The NABC has also identified two additional technology pathways that have demonstrated considerable promise for achieving drop-in biofuels but were missing key data to fully complete the feasibility study. These two technology pathways, Catalytic Fast Pyrolysis and Hydrothermal Liquefaction, will be given three months to generate the missing data at which point the NABC will then determine whether they are ready to proceed into stage II.

The Digest’s Take

No surprise. Adam Bratis – Biofuels Program Manager of NREL – said back in March that it all came down to the insertion points in the refinery. There are bio-based crude oil equivalents and refinery-ready intermediates that can be fed into the refining process, then there were the finished fuels like Amyris and Virent make, suitable for blending.

Bratis theorized that the technologies at the front-end were never going to work, from the refiners point of view, because bio-oil, as opposed to true crude, has a lot of oxygen in it. “So putting that oxygen into the front end of the refinery,” he said, “and spreading it everywhere, well I am not sure if that is ever likely to work. Better to finish off the fuel and blend it in, or feed it into an intermediate point where you can limit that impact.”

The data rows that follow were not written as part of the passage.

Machine-learning estimates for known or invented materials (not first-principles results):

We ran ML-HSE06+SOC on Zn0.4375Cd0.5625Se/In0.0625Al0.625Ga0.3125Sb on GaSb(001) (remark: this method failed a lab check) and found that its CBO (second layer − the first layer) is 1.04 eV. When an Al (111) contact to monoclinic HfZrO4 (001) [ferroelectric hafnia (100)] is calculated with ML-r2SCAN+rVV10 with HSE06 band edges (remark: this method failed a lab check), the Schottky barrier Φn is 1.16 eV. When the NiGe (210)–Ir (001) interface is calculated with ML-r2SCAN+rVV10 (remark: this method failed a lab check), the ideal work of separation is 3.86 J m-2. When cubic ZrO2 (110)/Er4Ge3O12 (110) (I-43d) is calculated with ML-r2SCAN+rVV10 with HSE06 band edges (remark: 4f levels left out), the VBO (film − the substrate) is 0.57 eV. We ran ML-r²SCAN on orthorhombic Ti5Co6Pd [No. 65] and found that its formation energy per atom is -0.34 eV per atom. When the La2O3 (0001)–Al3Sc (111) interface is calculated with ML-r2SCAN+rVV10 (remark: this method failed a lab check), the ideal work of separation is 1.08 J m-2. When hexagonal RbCr3S3(10-10) [No. 176] (from the bulk band edges) is calculated with ML-HSE06, the E_vac − E_VBM is 4.03 eV. We ran ML-HSE06 on cubic HfTi3Be2Sn6C8 [No. 216] and found that its estimated band gap Eg is 0.00 eV. When a La_{Ti} center in orthorhombic Ca2La4Zr2Ti3O18 [No. 22] is calculated with ML-HSE06 (remark: further charges may be stable), the (0/-1) charge transition level above the VBM is 0.79 eV. When orthorhombic LaIn2RhSi [No. 71] is calculated with ML-r²SCAN, the plasma frequency ωp is 3.82 eV. When amorphous Si88Sn12 oxynitride with 50% N is calculated with ML-r2SCAN+rVV10 (remark: a learned potential made the glass), the ΔE_form is -1.80 eV per atom. When amorphous HfO2–ZrO2–TiO2 (76 mol% HfO2, 17 mol% ZrO2, 7 mol% TiO2) is calculated with ML-r2SCAN+rVV10 (remark: a learned potential made the glass), the ΔE_form is -3.70 eV per atom. When tetragonal SmCaNi(0 0 1) [No. 129] is calculated with ML-RPBE, the RPBE adsorption energy of N is -1.29 eV. When monolayer PtTe2 on Au(100) is calculated with ML-r2SCAN+rVV10, the unrelaxed W_sep is 1.06 J m-2. We ran an ML model of a dielectric-dependent hybrid+SOC on La0.5Bi0.5LuO3/PbSnO3 on LaScO3(001) (remark: this method failed a lab check) and found that its VBO (first layer − the second layer) is 0.41 eV. We ran ML-r2SCAN and r2SCAN+rVV10 on orthorhombic Sr2CaP2 [No. 59] and found that its εs is 14.8. When CrUO3 [P21/c] (at 300 K) is calculated with ML-r2SCAN+U, the lattice contribution to thermal conductivity in the isotopically pure limit is 5.2 W m⁻¹ K⁻¹. We ran ML-r2SCAN, quasi-harmonic to first order on Zr8CuNiAgRh [P4/mcc] and found that its direction-averaged linear expansion coefficient αL(300 K) computed with the r2SCAN functional is 9.1 ppm/K. When triclinic C14H30CuGe8O2S2 [No. 2] is calculated with ML-r2SCAN+rVV10, the hole mass is 9.5 m_0. When the amorphous Ca0.9Si0.1O1.1/4H-SiC interface is calculated with ML-r2SCAN with hybrid band edges (remark: a learned potential made the glass; this method failed a lab check), the CBO (insulator − the semiconductor) is -0.25 eV. We ran an ML model of the study of a defect (r2SCAN, against HSE06's band edges) on a F_{O} center in monoclinic Sr3H6C3S4O [No. 11] (remark: further charges may be stable) and found that its defect formation energy for a midgap Fermi level, minimized over the allowed atomic chemical potentials is 2.25 eV. When tetragonal CsSnF5 [No. 123] (for T = 300 K) is calculated with ML-r²SCAN, the lattice contribution to thermal conductivity in the isotopically pure limit is 0.89 W m⁻¹ K⁻¹. We ran ML-r2SCAN+rVV10 on tetragonal lead bromide iodide(0 0 1) [No. 129] and found that its E_vac − E_VBM is 6.83 eV. We ran ML-RPBE on tetragonal Mn3Rh4IrPbIn3(0 0 1) [No. 119] and found that its energy of adsorption of CO (GGA-RPBE) is -0.89 eV.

{"compound": "non-crystalline Zn35As11Sb11Se43", "method": "ML-r2SCAN+rVV10", "remark": "a learned potential made the glass", "density [g/cc]": 5.0}
{"compound": "amorphous Ti65Sr22P13 oxide", "method": "ML-r2SCAN+rVV10", "remark": "a learned potential made the glass", "density [g/cc]": 3.8}
{"compound": "non-crystalline 58.7Ta2O5·41.3TiO2", "method": "ML-r2SCAN+rVV10", "remark": "a learned potential made the glass", "density [g/cc]": 6.8}
{"compound": "non-crystalline 68.7GeO2·17.5Nb2O5·10.8TiO2·3Bi2O3", "method": "ML-r2SCAN+rVV10", "remark": "a learned potential made the glass", "density [g/cc]": 4.1}
{"compound": "non-crystalline 75.1ZnO·19WO3·5.8Ga2O3", "method": "ML-r2SCAN+rVV10", "remark": "a learned potential made the glass", "density [g/cc]": 5.9}
{"compound": "a-Co75W13Ni12", "method": "ML-r2SCAN", "remark": "a learned potential made the glass", "density [g/cc]": 10.8}
{"compound": "amorphous Cu55Si45 oxide", "method": "ML-r2SCAN+rVV10", "remark": "a learned potential made the glass", "density [g/cc]": 3.6}
{"compound": "non-crystalline Al17Te18Se65", "method": "ML-r2SCAN+rVV10", "remark": "a learned potential made the glass", "density [g/cc]": 4.4}
{"compound": "non-crystalline 64.2GeO2·25.8B2O3·10.1TiO2", "method": "ML-r2SCAN+rVV10", "remark": "a learned potential made the glass", "density [g/cc]": 3.0}
{"compound": "amorphous Ni71Al26Ca3", "method": "ML-r2SCAN", "remark": "a learned potential made the glass", "density [g/cc]": 7.0}
{"compound": "non-crystalline Ga21P10H69", "method": "ML-r2SCAN", "remark": "a learned potential made the glass", "density [g/cc]": 3.9}
{"compound": "amorphous Fe87P4Si9", "method": "ML-r2SCAN", "remark": "a learned potential made the glass", "density [g/cc]": 7.3}
{"compound": "non-crystalline 52.7B2O3·47.3HfO2", "method": "ML-r2SCAN+rVV10", "remark": "a learned potential made the glass", "density [g/cc]": 4.6}
{"compound": "non-crystalline (Ta2O5)0.681(TiO2)0.319", "method": "ML-r2SCAN+rVV10", "remark": "a learned potential made the glass", "density [g/cc]": 7.0}
{"compound": "amorphous Ge22Si13Al45Se20", "method": "ML-r2SCAN+rVV10", "remark": "a learned potential made the glass", "density [g/cc]": 3.9}
{"compound": "amorphous P52Se48 oxynitride with 23% N", "method": "ML-r2SCAN+rVV10", "remark": "a learned potential made the glass", "density [g/cc]": 3.5}
{"compound": "non-crystalline 62GeO2·38ZnO", "method": "ML-r2SCAN+rVV10", "remark": "a learned potential made the glass", "density [g/cc]": 4.7}
{"compound": "non-crystalline Ge13Se78S9", "method": "ML-r2SCAN+rVV10", "remark": "a learned potential made the glass", "density [g/cc]": 4.0}
{"compound": "non-crystalline 28.5Ga2O3·17.5In2O3·32.1SnO2·21.9ZnO", "method": "ML-r2SCAN+rVV10", "remark": "a learned potential made the glass", "density [g/cc]": 6.1}
{"compound": "non-crystalline Ge39Si35Sb26", "method": "ML-r2SCAN+rVV10", "remark": "a learned potential made the glass", "density [g/cc]": 4.9}
{"compound": "non-crystalline 59.9SiO2·27.1TiO2·13Na2O", "method": "ML-r2SCAN+rVV10", "remark": "a learned potential made the glass", "density [g/cc]": 2.6}
{"compound": "amorphous Zr34Y32Al19In15 oxide", "method": "ML-r2SCAN+rVV10", "remark": "a learned potential made the glass", "density [g/cc]": 5.2}
{"compound": "non-crystalline (In2O3)0.418(SnO2)0.582", "method": "ML-r2SCAN+rVV10", "remark": "a learned potential made the glass", "density [g/cc]": 6.8}
{"compound": "non-crystalline 58HfO2·28BaO·7SiO2·7WO3", "method": "ML-r2SCAN+rVV10", "remark": "a learned potential made the glass", "density [g/cc]": 7.2}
Estimates, from a fitted model

Columns: ML-estimated band gap [eV]; ML-estimated polycrystalline shear modulus [GPa]
ZnHg3(TeCl2)2 = 2.58 10.4
Zn0.658Co0.282Fe0.01Cr0.05O = 2.99 52
BaMnSeF = 2.12 27.8
Ag<sub>4</sub>P<sub>2</sub>Se<sub>0.04</sub>S<sub>6.96</sub> = 2.55 12.3
CeSF<sub>0.97</sub>O<sub>0.03</sub> = 2.09 46.9
Ho0.5Y0.5ClO = 5.72 41.0
Rb<sub>0.08</sub>K<sub>0.92</sub>YS<sub>2</sub> = 4.00 29.4
BaGe0.8Si0.2P2O8 (space group C2/m) = 6.40 50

formula, functional, remark, predicted Eg (Tauc) [eV]
amorphous Ag80Ga12W5Y3 oxide, ML-r²SCAN with HSE06's shift, a learned potential made the glass; this method failed a lab check, 2.1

Properties predicted by machine learning for real and hypothetical materials (not simulated directly).

1. Si0.59375Ge0.40625/Ge0.90625Sn0.09375 heterostructure on Si0.25Ge0.75(001): ML-HSE06+SOC (remark: this method failed a lab check) conduction band discontinuity ΔEc (positive if higher in Ge0.90625Sn0.09375) 0.32 eV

orthorhombic Sc₂MnO₅ (211) (Pbam, #55) by ML-r²SCAN -> surface energy per unit area 1.39 J/m2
Compound & Space group & Case & Method & Remark & Result \\
\hline
hexagonal CdS (10$\bar{1}$0)/ZrCl$_2$ (0001) & - & - & ML-r2SCAN+rVV10 & this method failed a lab check & work of separation per unit area 0.2 J/m² \\
Li3N & Pm-3m & (111) surface, from the bulk band edges & ML-r2SCAN meta-GGA & - & ionization potential (IP) 2.7 eV \\
Al$_{0.5}$Ga$_{0.5}$P/AlP heterojunction, coherently strained to (001)-oriented AlAs & - & - & ML-HSE06 + spin-orbit coupling & this method failed a lab check & ΔE$_c$ (AlP relative to Al$_{0.5}$Ga$_{0.5}$P) -0.2 eV \\
KFePt$_3$O$_8$(11$\bar{1}$) surface & No. 8 & - & ML-r2SCAN meta-GGA & - & surface energy γ 1.0 J/m² \\
La$_2$Mo$_2$O$_7$ & No. 58 & - & ML-r2SCAN+U & - & hole mass 4 mₑ \\
La$_3$IrO$_6$(010) surface & No. 36 & from the bulk band edges & ML-r2SCAN+U & - & ionization potential (IP) 3.8 eV \\
BaZn$_2$B$_2$ & No. 139 & B vacancy hopping, path: the easiest & ML-r2SCAN on a learned potential's paths & - & migration barrier 2.1 eV \\
Y5Sn3 on GaN(0001) & - & - & ML-r2SCAN with HSE06 band edges & this method failed a lab check & φ$_{Bn}$ 0.7 eV \\
W$_2$ReC$_3$ & No. 190 & - & ML-DFT (PBEsol) & - & shear modulus of elasticity 249 GPa \\
WC (10$\bar{1}$0)/Li$_3$Sb (110) interface & - & - & ML-r2SCAN+rVV10 with HSE06 band edges & this method failed a lab check & φ$_{Bn}$ 0.4 eV \\
Al$_{0.75}$Ga$_{0.25}$As/In$_{0.125}$Al$_{0.1875}$Ga$_{0.6875}$As$_{0.75}$Sb$_{0.25}$ heterojunction, coherently strained to (001)-oriented GaAs & - & - & ML-HSE06 + spin-orbit coupling & this method failed a lab check & ΔE$_v$ (Al$_{0.75}$Ga$_{0.25}$As relative to In$_{0.125}$Al$_{0.1875}$Ga$_{0.6875}$As$_{0.75}$Sb$_{0.25}$) -0.8 eV \\
1L MoSSe (Se side down) in contact with Nb$_2$CS$_2$ & - & - & ML-r2SCAN+rVV10 & - & energy per unit area to separate the interface into unrelaxed slabs 0.4 J/m² \\
Rh/ZnTe (110) metal-semiconductor junction & - & - & ML-r2SCAN meta-GGA & - & γ$_{int}$ 0.9 J/m² \\
Ti$_{16}$Mn$_{12}$Cu$_3$Ni & No. 7 & - & ML-HSE06 hybrid DFT & - & predicted electronic band gap 0.0 eV \\
PdCr$_2$O$_6$ & No. 194 & - & ML-r2SCAN meta-GGA & - & bulk modulus B$_0$ 145 GPa \\
crystalline Nb3AlV4 on amorphous Al2O3 & - & - & ML-r2SCAN meta-GGA & a learned potential made the glass & work per unit area to separate the interface without relaxation 2.9 J/m² \\
Fm-3m K2O(111) on F-43m SiC(110), fit 4 & - & - & ML-r2SCAN+rVV10 & this method failed a lab check & work of separation per unit area 0.6 J/m² \\
SrNi$_2$Sb$_4$ & No. 139 & - & ML-r2SCAN meta-GGA & - & plasma energy 4.1 eV \\
SnC & P3m1 & P on C's site & ML-r2SCAN with HSE06 band edges & further charges may be stable & (1+/0) charge transition level above the VBM 1.1 eV \\
elemental silver & - & dilute limit of In doping & ML-r2SCAN meta-GGA & - & heat of solution with respect to the pure elemental solute -0.3 eV \\
SiZrO$_x$ glass (Si:Zr = 58:42) & - & - & ML-r2SCAN with HSE06's shift & a learned potential made the glass; this method failed a lab check & predicted Tauc gap 5.7 eV \\
Sc$_3$CoPd & No. 69 & - & ML-HSE06 hybrid DFT & - & predicted electronic band gap 0.0 eV \\
Sr$_6$MgHf(BO$_3$)$_6$ & No. 148 & - & ML-r2SCAN meta-GGA & - & average linear thermal expansion coefficient at 300 K 11 ppm/K \\
ZrB$_2$/3C-SiC (110) metal-semiconductor junction & - & - & ML-r2SCAN meta-GGA & - & γ$_{int}$ 3.1 J/m² \\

AlGaAs (81.25% Al)/InGaAs (31.25% In) (substrate: In0.625Al0.375As(001)); ML-HSE06+SOC (remark: this method failed a lab check); electron barrier from the first layer into the second -0.66 eV
4H-SiC covered by B0.6La0.4O0.91N0.39; ML-r2SCAN with hybrid band edges (remark: a learned potential made the glass; this method failed a lab check); electron barrier 1.17 eV
ThZr5C2N4 [Cmce, No. 64]; ML-HSE06; predicted band gap 0.00 eV
(10-10)-oriented NiPt2O6 surface [P-31m, No. 162]; ML-r²SCAN; work function 6.43 eV
PbTiO3/BaTiO3 on PbSn0.5Ti0.5O3(001); an ML model of a dielectric-dependent hybrid+SOC (remark: this method failed a lab check); hole barrier from the first layer into the second 0.82 eV
(NH4)2SO3·H2O [P21/c]; ML-r2SCAN+rVV10; electron effective mass 0.62 m_e
CoThN [P4_2/mmc, No. 131], neutral vacant cobalt site (VCo), Co-rich regime; ML-r²SCAN; formation energy 0.82 eV
HgCd4Te5 [C2/c]; ML-r2SCAN+rVV10; predicted band gap 0.79 eV
amorphous Sb10Ga9S81; ML-HSE06 (remark: a learned potential made the glass); predicted gap without tail states 2.10 eV
(010)-oriented Ca4Cu3Al surface [Pm, No. 6]; ML-r²SCAN; surface energy 0.74 J/m2
NaW3O8 [C2/m, No. 12]; ML-r2SCAN+U; electron effective mass 0.90 m_e
(031)-oriented MgTa8MoSi2 surface [Cccm, No. 66]; ML-r²SCAN; work function 3.88 eV
SiH glass (2.050 g/cm3); ML-r²SCAN (remark: a learned potential made the glass); static dielectric constant 10.7
RbBeF3 [P212121]; ML-r²SCAN; hole mass 21.3 m_e
BiAcAlTe3 [R-3m, No. 166]; ML-r2SCAN+D4; shear modulus 9.1 GPa
monolayer α-In2Se3 (octahedral In down) on Ti(11-20); ML-r2SCAN+rVV10 with HSE06 band edges (remark: this method failed a lab check); electron barrier 0.04 eV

ML-G₀W₀@HSE06 with spin-orbit coupling gives AgZn3Pd(VO4)3 (C2/c) a predicted band-gap energy of 3.24 eV. ML-HSE gives a (100)-oriented surface of La₃O₃Sb (C2/m) (from the bulk band edges) an ionization potential of 2.44 eV. ML-HSE gives a (122)-oriented surface of GeMn₄O₁₆Si₃ (Amm2) (from the bulk band edges) an ionization potential of 8.65 eV. ML-r²SCAN predicts that AlCaGe₂ (P2₁/m) has a ΔHf of -0.40 eV per atom. ML-r²SCAN predicts that CrPd₁₂Sb₃ (P4/mmm) has a Drude plasma frequency calculated with r2SCAN of 2.57 eV. ML-r²SCAN predicts that YAg6Si2 (P4/mmm) has a bulk modulus B of 102 GPa. ML-HSE06 + SOC predicts that In₀.₄₃₇₅Ga₀.₅₆₂₅P/In₀.₉₃₇₅Al₀.₀₆₂₅P, pseudomorphic on GaAs(001) (remark: this method failed a lab check) has a conduction band step from In₀.₄₃₇₅Ga₀.₅₆₂₅P to In₀.₉₃₇₅Al₀.₀₆₂₅P of -0.27 eV. ML-GGA-PBEsol predicts that Be2Ge5N8 (P21/m) has a ΔHf of -0.37 eV per atom. ML-r²SCAN+rVV10 gives Li₈Se₉₂ glass (at.%) (remark: a learned potential made the glass) a mass density (ρ) of 4.22 g/cc. ML-r²SCAN+rVV10 with HSE06 band edges predicts that tetragonal KGa₃(112) on top of cubic BaSnO₃(100) has a valence band step from BaSnO₃ to KGa₃ of 3.04 eV. an ML model of the study of adsorption in HSE06+D4 (starting from r²SCAN's structures) predicts that the (10-11) surface of Mg4IrPdIn2 (P-6m2) has an E_ads(H) from HSE06+D4 of -0.57 eV. ML-r²SCAN with HSE06 band edges predicts that a Srᵢ center in Ca₂N₂Sr (I4/mcm) (in the growth that favours it most) (remark: further charges may be stable) has a formation energy ΔEf with the Fermi level at the center of the bandgap of 2.87 eV. ML-r²SCAN+rVV10 gives 1L InSe on a PdTe₂ electrode an unrelaxed work of adhesion of 0.28 J/m². ML-r²SCAN+rVV10 gives Cs4RbK3Cl8 (R-3m) a ΔHf of -2.28 eV per atom. ML-r²SCAN gives CrHgO₄ (Pnma) (at 300 K) a lattice contribution to thermal conductivity in the isotopically pure limit of 1.02 W m-1 K-1. ML-r²SCAN gives B₄NiO₇ (Pmn2₁) a static εr of 7.9. ML-r²SCAN+rVV10 gives the cubic TiN(100)/monoclinic HfTe₃(001) interface (remark: this method failed a lab check) a work per unit area to separate the interface into two free surfaces of 0.93 J/m². ML-HSE06 on a learned potential's paths predicts that Ni migration by the vacancy mechanism in NiZrO3 (Amm2) (charge: 2, path: the easiest) has a migration energy barrier of 1.60 eV. ML-r²SCAN+rVV10 gives monolayer α-In2Se3 (tetrahedral In down) on CoSi2(111) an unrelaxed work of adhesion of 0.31 J/m². ML-r²SCAN with HSE06 band edges gives a Te_F center in Al₂B₂F₂O₆Sn (I4₁/amd) (remark: further charges may be stable) a (0/-) level relative to the valence band maximum of 2.60 eV. ML-r²SCAN+rVV10 with HSE06 band edges gives cubic SrCl₂(111) on top of SrSe₃(100) (P4̄2₁m) a valence band step from SrSe₃ to SrCl₂ of -2.28 eV. ML-r²SCAN+rVV10 gives the antifluorite Mg₂Si(111)/cubic C(110) interface (remark: this method failed a lab check) a work per unit area to separate the interface into two free surfaces of 1.94 J/m². ML-r²SCAN+rVV10 with HSE06 band edges gives a film of Co(0001) on rock salt-type SrO(110) an n-type barrier height of 1.56 eV. ML-r²SCAN gives Ru2Si on ZnSe(001) an interfacial energy γ of 1.41 J/m².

So, they have written off two front end technologies, kept the two finished fuel technologies, and would probably go with Catalytic Fast Pyrolysis to make an intermediate, but appear to be held up by lack of data, which leaves CFP and a Pacific Northwest National Lab process (using hydrothermal liquefaction) still in the running.

The NABC, co-led by the National Renewable Energy Laboratory and the Pacific Northwest National Laboratory, consists of 17 partners representing leading expertise and resources in advanced biofuels development across the national laboratories, academia, and industry.